State to clear Sh30 billion Value Added Tax refunds by March next year

Kenya; Investors can now breathe a sigh of relief as the Government moves to finally settle Sh30 billion in Value Added Tax refunds owed to them by the taxman.

This comes following years of delays that had seen the private sector take the issue up with the President and after several deliberations, their prayers seem to have been answered.

The Kenya Revenue Authority (KRA) on Thursday confirmed that Treasury had made a commitment to pay up the refunds in two tranches the last of which will be settled before April 2015.

“President Uhuru Kenyatta gave his assurance at the breakfast round-table to the private sector and the payments are being processed,” explained KRA Commissioner General John Njiraini.

“The money will be paid in two installments with the first installment of Sh10 billion expected by the 10th of January 2015 already being processed and the final installment of Sh20 billion paid up by March,” he said.

Initially, the private sector expected the refunds to be cleared by the end of last month but this was further delayed and the private sector is hopeful that this time the government will honour its pledge. The government has over the years cited lack of capacity to process and audit VAT refunds as a contributing factor to the accumulation of the same.The accumulation over the last two years has been caused largely by lack of resources to pay back the money and lengthy verification procedures before the claims are authorised for payment.

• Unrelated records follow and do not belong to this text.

We ran PET-OMAD-S (machine-learned potential) on trigonal GaSrSiH (P3m1, #156) and found that its lowest q = 0 optical phonon frequency ν_opt (minus sign if imaginary) is 129.2 cm⁻¹.

We ran HSE06@PBE on trigonal InAl2N3 (P-3m1, #164) (biaxially strained by +2% in the (0001) plane) and found that its calculated direct band gap is 3.454 eV.

We ran PET-OMat-S (machine-learned potential) on BaNi2GePb (I4mm) and found that its cell volume per atom is 22.8 Å^3/atom.

When trigonal PtTaS2Se2 (P-3m1, #164) (biaxially strained by +0.5% in the (0001) plane) is calculated with DFT-PBE, the average DOS within approximately ±0.2 eV of the Fermi level is 0.342 states/eV per atom.

When wurtzite SiC is calculated with MACE-MPA-0+D3(BJ) (machine-learned potential), the formation energy per atom is -0.31 eV per atom. When SiC (phase not stated) is measured, the formation enthalpy is -15 kcal/mol (298 K).

We ran WC on monoclinic RbGeBrI2 (Cm, #8) and found that its average electron effective mass is 0.26 m_e.

We ran TPSS on orthorhombic ReMoNb2S8 (Pmm2, #25) (under uniaxial strain of +1.6% in the [100] direction, other dimensions fixed) and found that its average DOS within approximately ±0.4 eV of the Fermi level is 0.239 states/eV per atom.

When monoclinic ZrHfO4 (Pc, #7) (biaxially strained by -0.8% in the (001) plane) is calculated with DFT (r2SCAN), the cell volume per atom is 11.1 Å^3/atom.

We ran HSE06@PBE on w-BN (biaxially strained by -0.8% in the (10-10) plane) and found that its calculated electronic band gap is 6.53 eV. When unstrained BN (hexagonal, P63/mmc) is measured, the band gap is 5.96 eV (quasi-direct).

We ran DFT-PBE on orthorhombic GeSi5 (Pmma, #51) and found that its hole eff. mass (directional harmonic avg.) is 0.196 m_e.

We ran GW (G0W0@PBEsol) on trigonal Zn2SeTe (P3m1, #156) (ε_[0001] = +3%, uniaxial) and found that its calculated direct band gap is 0.987 eV. In experiments on unstrained ZnSe0.5Te0.5 (alloy, F-43m), the band gap is 2.3 eV.

When hexagonal Co3Pd3GeSi2 (P-6, #174) (treated as non-magnetic) is calculated with DFT-PBE, the unit cell dimension a is 6.081 Å, the length of lattice vector c is 3.655 Å, the ρ is 8.866 g/cc and the nearest-neighbor distance averaged over all atoms is 2.376 Å.

We ran r2SCAN+D3(BJ) on BiNbTe4 (P21/m) and found that its unit cell dimension a is 6.783 Å, its b-axis lattice constant is 3.732 Å, its length of lattice vector c is 14.24 Å, its ρ is 7.483 g/cc, its nearest-neighbor distance averaged over all atoms is 2.860 Å and its β angle of the conventional unit cell is 90.69 °.

We ran DFT (LDA) on monoclinic Ni2PtVSi4 (Pm, #6) and found that its magnetic moment is 0.00 μB per atom.

We ran PBE+U on orthorhombic VCdKF7 (Cmcm, #63) and found that its magnetic moment is 0.10 μB per atom.

We ran DFT (r2SCAN) on trigonal Ga2ScBN4 (P3m1, #156) and found that its formation energy per atom is -0.74 eV per atom.

We ran MACE-MPA-0+D3(BJ) (machine-learned potential) on tetragonal Ga3AsSb2 (I-4m2, #119) (ε_[001] = -1.2%, uniaxial) (remark: without LO-TO splitting) and found that its maximum zone-center phonon frequency (no LO-TO splitting) is 236 cm⁻¹.

We ran DFT (r2SCAN) on MgZnNF (P3m1) and found that its calculated electronic band gap is 0.00 eV.

When cubic Ta2Ni (Fm-3m, #225) is calculated with PET-OMat-S (machine-learned potential), the cell volume per atom is 17.5 Å^3/atom. Experiment gives Ta2Ni (I4/mcm) a volume of 15.55 Å³/atom (diffraction).

We ran GW (G0W0@PBE) on rock-salt CaS (Fm-3m) and found that its calculated electronic band gap is 4.11 eV. When it is measured, the band gap is 4.41 eV.

When tetragonal AgAs2 (I4/mcm, #140) is calculated with MACE-MPA-0 (machine-learned potential), the formation energy per atom is 0.28 eV per atom.

We ran DFT-PBEsol on ZrTiN2 (R-3m) (-3.6% uniaxial strain along [11-20]) and found that its average DOS within approximately ±0.2 eV of the Fermi level is 0.387 states/eV per atom.

We ran rSCAN on rhombohedral MnCdTe2 (R3m, #160) (remark: not the ground state) and found that its max. atomic spin moment m_s is 4.338 μ_B.

We ran SevenNet-l3i5 (machine-learned potential) on In2AsSb (P-4m2) (at 1.5 GPa) and found that its cell volume per atom is 31.9 Å^3/atom.

When LaScS3 (P3m1) is calculated with DFT-PBE, the calculated direct band gap is 1.814 eV.

We ran DFT-PBE on rhombohedral Rh3Ge2Se2 (R-3m, #166) (keeping the Rh3Pb2Se2 lattice) and found that its average DOS within approximately ±0.2 eV of the Fermi level is 0.428 states/eV per atom.

We ran vdW-DF-C09 on orthorhombic Al4As3Sb (Amm2, #38) and found that its hole eff. mass (directional harmonic avg.) is 0.228 m_e.

We ran DFT (r2SCAN) on cubic PbMg2 (Fm-3m, #225) (keeping the Mg2Sn lattice) and found that its B_0 is 48 GPa. When unstrained PbMg2 (Fm-3m) is measured, the bulk modulus is 38.6 GPa (Voigt average from measured stiffnesses).

When orthorhombic SnSi2O6 (C222, #21) is calculated with MACE-MPA-0 (machine-learned potential), the cell volume per atom is 16.5 Å^3/atom.

When rock-salt BaSe (Fm-3m, #225) (biaxially strained by +0.75% in the (001) plane) is calculated with DFT-PBE, the energy difference ΔE with respect to the unstrained lattice is 0.929 meV atom⁻¹ and the avg. in-plane stress (+ = tension) is 0.647 GPa.

We ran DFT (LDA) on hexagonal NbMoN2 (P-6m2, #187) (remark: doubtful: it includes the strain energy of another functional's geometry) and found that its formation energy per atom is -1.02 eV per atom.

When rhombohedral SnGeSi8C10 (R3m, #160) is calculated with DFT-PBEsol, the ρ is 4.043 g/cc, the nearest-neighbor distance averaged over all atoms is 1.896 Å, the unit cell dimension a is 3.142 Å, the length of lattice vector c is 77.27 Å and the mean distance between the germanium site and the 4 closest atoms is 1.955 Å.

GW (G0W0@HSE06) gives tetragonal AlNi2Hf2As (I-42d) (uniaxial strain ∥ [001]: -1%) a calculated direct gap Eg,dir of 1.103 eV.
GGA-PBEsol predicts that orthorhombic TiTa3Be8 (Fmmm) has a min. optical phonon freq. at Γ (imag. as negative) of -57.22 1/cm.
MACE-MPA-0 (machine-learned potential) predicts that tetragonal Au3MnTi4 (P4/mmm) has an E_f of -0.36 eV/atom.
r2SCAN+rVV10 predicts that trigonal W4HfSe10 (P-3m1) has an E_f of -0.52 eV/atom.
WC gives tetragonal La4O3 (I4/mmm) an E_f of -2.57 eV/atom.
GGA-PBEsol predicts that tetragonal Mn2YB2 (I4/mmm) has a lattice parameter a of 3.429 Å, a unit-cell edge length c of 9.791 Å, a density ρ of 6.360 g/cm3 and an average nearest-neighbour interatomic distance of 2.235 Å.
r2SCAN meta-GGA gives monoclinic C2H4N2Se2 (P21/c) (remark: doubtful) a mh* (harmonic average over directions) of 1.322 m_0.
GGA-PBEsol predicts that rhombohedral Sn4HgSe5 (R-3m) has a mean atomic volume of 25.6 Å^3/atom.
SCAN predicts that orthorhombic ZrNbB2 (Amm2) (remark: doubtful: it includes the strain energy of another functional's geometry) has an E_f of -0.74 eV/atom.
PET-OMat-S (machine-learned potential) predicts that tetragonal GaTlCr4 (P4/nmm) (remark: doubtful: it relaxed to a cell whose proportions differ from the given one's by over 8%) has a B0 of 49 GPa.
MVS gives hexagonal InMo3O9 (P6mm) a net spin moment of 0.08 Bohr magnetons per atom.
HSE06 hybrid DFT predicts that monoclinic TiIn2Se3 (P21/m) (at the lattice parameters of In2ZrSe3) has a calculated band gap of 0.28 eV.
HSE06 hybrid DFT predicts that rhombohedral AlLaP2O6 (R-3m) (under 5 GPa) has a CBM effective mass of 0.59 m_0.
mBEEF predicts that trigonal Bi2Cd (P-3m1) has a N(E) within ~0.2 eV of EF of 0.464 states/eV per atom and a mean Fermi speed of 7.480 10⁵ m/s.
rev-vdW-DF2 gives orthorhombic MoCu2Se4 (Ama2) a calculated band gap of 0.00 eV.
GGA-PBEsol gives hexagonal AuAgCs2Te2 (P-6m2) a B0 of 29 GPa.
HSE06 hybrid DFT gives inverse perovskite SnCa3O (under 2 GPa) a calculated band gap of 0.40 eV.
HSE06 hybrid DFT predicts that ZrMnO4 (P21/c) (at 3 GPa) has a net spin moment of 0.00 Bohr magnetons per atom.
revM11 predicts that monoclinic AlScAg2O4 (P2/m) has a calculated direct gap Eg,dir of 9.186 eV.
mBEEF gives Ru4IrPdGe2 (P-4m2) (on the lattice of Fe4IrPdGe2) a N(E) within ~0.2 eV of EF of 0.521 states/eV per atom.
HISS predicts that cubic NiLuLiGe (F-43m) has a calculated direct gap Eg,dir of 1.226 eV and a mh* (harmonic average over directions) of 0.199 m_0.
HSE06+D3 predicts that trigonal InAl3S4F4 (P3m1) has a B0 of 38 GPa.
DFT-LDA predicts that orthorhombic Cu2BeSiSe4 (Amm2) (remark: doubtful: it includes the strain energy of another functional's geometry) has a total-energy difference E − E(ordered I-42m) of 37.30 meV atom⁻¹.
OFR2 gives tetragonal MnK2FCl4 (P4/mmm) (remark: doubtful: it includes the strain energy of another functional's geometry) an E_f of -1.90 eV/atom.
BLYP gives tetragonal TiHf4N4 (I4/m) (remark: doubtful: it includes the strain energy of another functional's geometry) an E_f of -1.67 eV/atom.
GGA-PBEsol gives rhombohedral Ni4GeS4Se (R3m) a calculated band gap of 0.00 eV.
PBEsol+D3(BJ) gives beta-O a net spin moment of 1.00 Bohr magnetons per atom.
HSE06 hybrid DFT predicts that orthorhombic Ta3Hf3Si4 (Amm2) has a N(E) within ~0.2 eV of EF of 0.236 states/eV per atom.
HSE06 hybrid DFT predicts that Pd2Co3Pt2Ni (I-4m2) (+1.5% biaxial strain in the (100) plane, other dimensions held) has a calculated band gap of 0.00 eV.
r2SCAN meta-GGA predicts that Ag2F3 (R-3c) (started as R-3c) has an E_f of -1.23 eV/atom.
PBEsol+U gives monoclinic GaFeInF6 (C2) (+−+− spin arrangement) a largest on-site spin moment of 3.458 Bohr magnetons and an energy relative to the FM-initialized state of -0.131 meV per Fe atom.
PBEsol+DMFT gives half-Heusler PtTiGe (F-43m) ((110)-plane biaxial strain: -1.2%) a largest local d moment surviving at long times in the paramagnet of 0.000 Bohr magnetons and a maximum short-time (τ = 0) d-shell moment of 1.574 Bohr magnetons.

Pd2CuIn (space group #139) was studied in vdW-DF3-opt1 (remark: doubtful: it includes the strain energy of another functional's geometry), where its enthalpy of formation equals -0.4 eV/atom.
LaFe2C2 (space group #70) was studied in PBEsol, where its enthalpy of formation equals -0.3 eV/atom.
Within PET-OMAD-S+D3(BJ) (machine-learned potential), Cu4Cd2SnSiS2Se6 (space group #8) is found to have an enthalpy of formation of -0.3 eV/atom.
Sc4Ni5Zn (space group #123) was studied in PET-OMat-S (machine-learned potential), where its enthalpy of formation equals -0.5 eV/atom.
Sc5GeSe3S2 (space group #8) was studied in LDA (remark: doubtful: it includes the strain energy of another functional's geometry), where its enthalpy of formation equals -1.8 eV/atom.
Hf4RuRh3 (space group #139) was studied in r2SCAN, where its enthalpy of formation equals -0.9 eV/atom.
Within SevenNet-l3i5+D3(BJ) (machine-learned potential), Sr3Sn2GeF18 (space group #155) is found to have an enthalpy of formation of -3.1 eV/atom.
In3Al2As4Sb (space group #44) was studied in WC (remark: doubtful: it includes the strain energy of another functional's geometry), where its enthalpy of formation equals -0.3 eV/atom.
Within PBEsol+D3, Ba5Bi2O2 (space group C2/m) (remark: doubtful: it includes the strain energy of another functional's geometry) is found to have an enthalpy of formation of -1.8 eV/atom.
Mo3Si4Ge2 (space group #5) was studied in MACE-MPA-0 (machine-learned potential), where its enthalpy of formation equals -0.3 eV/atom.
Within optB88-vdW, NbVO5 (space group #62) (remark: doubtful: it includes the strain energy of another functional's geometry) is found to have an enthalpy of formation of -2.8 eV/atom.
Within HSE06, YBiV2O8 (space group #119) is found to have an enthalpy of formation of -2.6 eV/atom.
Within N12, Mg3CdPt6Si2 (space group #160) (remark: doubtful: it includes the strain energy of another functional's geometry) is found to have an enthalpy of formation of -0.7 eV/atom.
CoPt2Cu (space group R3m) was studied in r2SCAN, where its enthalpy of formation equals 0.0 eV/atom.
Within PET-MAD-S 1.6 (machine-learned potential), Cd3ZnS3Te (space group Pm) is found to have an enthalpy of formation of -0.8 eV/atom.
Ga5Sb2AsSe3 (space group #25) was studied in PBEsol, where its enthalpy of formation equals -0.3 eV/atom.
Within r2SCAN, SrHSBr (space group #186) is found to have an enthalpy of formation of -1.6 eV/atom.
PbRuO3 (space group #186) was studied in PBEsol, where its enthalpy of formation equals -1.0 eV/atom.
Within PBEsol, Cs5H4Br (space group #12) is found to have an enthalpy of formation of -0.5 eV/atom.
Within PBEsol+D3(BJ), Ba2Zn (space group #140) (remark: doubtful: it includes the strain energy of another functional's geometry) is found to have an enthalpy of formation of 0.0 eV/atom.
Within MACE-MPA-0 (machine-learned potential), Co2Pd2PtMn4 (space group #12) is found to have an enthalpy of formation of -0.1 eV/atom.
Sr2As3P3 (space group #8) was studied in LAK, where its enthalpy of formation equals -0.7 eV/atom.
Within r2SCAN, Cu2ZnGeTe2Se2 (space group #42) is found to have an enthalpy of formation of -0.3 eV/atom.
Te4As3PS2 (space group #8) was studied in LDA, where its enthalpy of formation equals -0.1 eV/atom.
MnNi4Si6 (space group #121) was studied in HSE06 (remark: doubtful: it includes the strain energy of another functional's geometry), where its enthalpy of formation equals -0.3 eV/atom.
Within HSE06, Ca3PbH2 (space group Cmcm) (remark: doubtful: it includes the strain energy of another functional's geometry) is found to have an enthalpy of formation of -0.7 eV/atom.
BaPd2Ge (space group #194) was studied in r²SCAN+D3(BJ)+SOC (remark: doubtful: it includes the strain energy of another functional's geometry), where its enthalpy of formation equals -0.7 eV/atom.
Within PET-OMat-S (machine-learned potential), Mg3Sc4Rh (space group P4/mmm) is found to have an enthalpy of formation of -0.3 eV/atom.
Within r²SCAN+rVV10, ScNi8P2 (space group #12) is found to have an enthalpy of formation of -0.5 eV/atom.
A free-standing 2D crystal of TaMo3ReS10 (space group #8) (1-layer) was studied in PET-MAD-S 1.6+D3(BJ) (machine-learned potential), where its enthalpy of formation equals -0.9 eV/atom.
Within SevenNet-0 (machine-learned potential), Sr2Au2Al (space group #43) is found to have an enthalpy of formation of -0.7 eV/atom.
Within r²SCAN+rVV10, CoInSn (space group #127) is found to have an enthalpy of formation of 0.0 eV/atom.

Earlier this year, KRA stated that it will begin honouring refunds by prioritizing honest taxpayers as an incentive for compliance, an initiative that is yet to materialise. The private sector maintains that unpaid refunds interrupt the flow of finances and raise the cost of doing business. This is because businesses have to fund the VAT deductions with money generated from elsewhere as they engage KRA on getting their refund claims processed.

Data from a recent study by accounting firm PKF shows that VAT refunds raise the cost of doing business owing to extra costs of delays, interest rate on working capital, cost of audits and management time required to follow up on refunds with the KRA.

If the Treasury effects the Sh30 billion pay-out, manufacturers will be able to have the claims, some of which date back several years, paid up in full. On 5th of this month during the third presidential roundtable with the members of the private sector in State House, National Treasury Cabinet Secretary Henry Rotich committed to clear a Sh30 billion bill it owes investors in VAT refunds by April next year.

The Kenya Private Sector Alliance (Kepsa), during the meeting said the delay had hit their cash flow affecting operations and expansion plans.

“The VAT refunds are not being done and you know it is a crisis when you are holding about Sh30 billion that investors would be using to grow their companies,” said Kepsa Chief Executive Carole Kariuki.

President Kenyatta ordered the Treasury to clear the entire amount by the next meeting, which is planned for before April next year. The claims resulted from the fact that many goods were previously zero-rated in terms of VAT, allowing manufacturers to claim back related input tax. However, the new VAT Act cut back the refund claims by about half as it drastically reduced the number of goods and services that are zero-rated from nearly 400 to less than 40.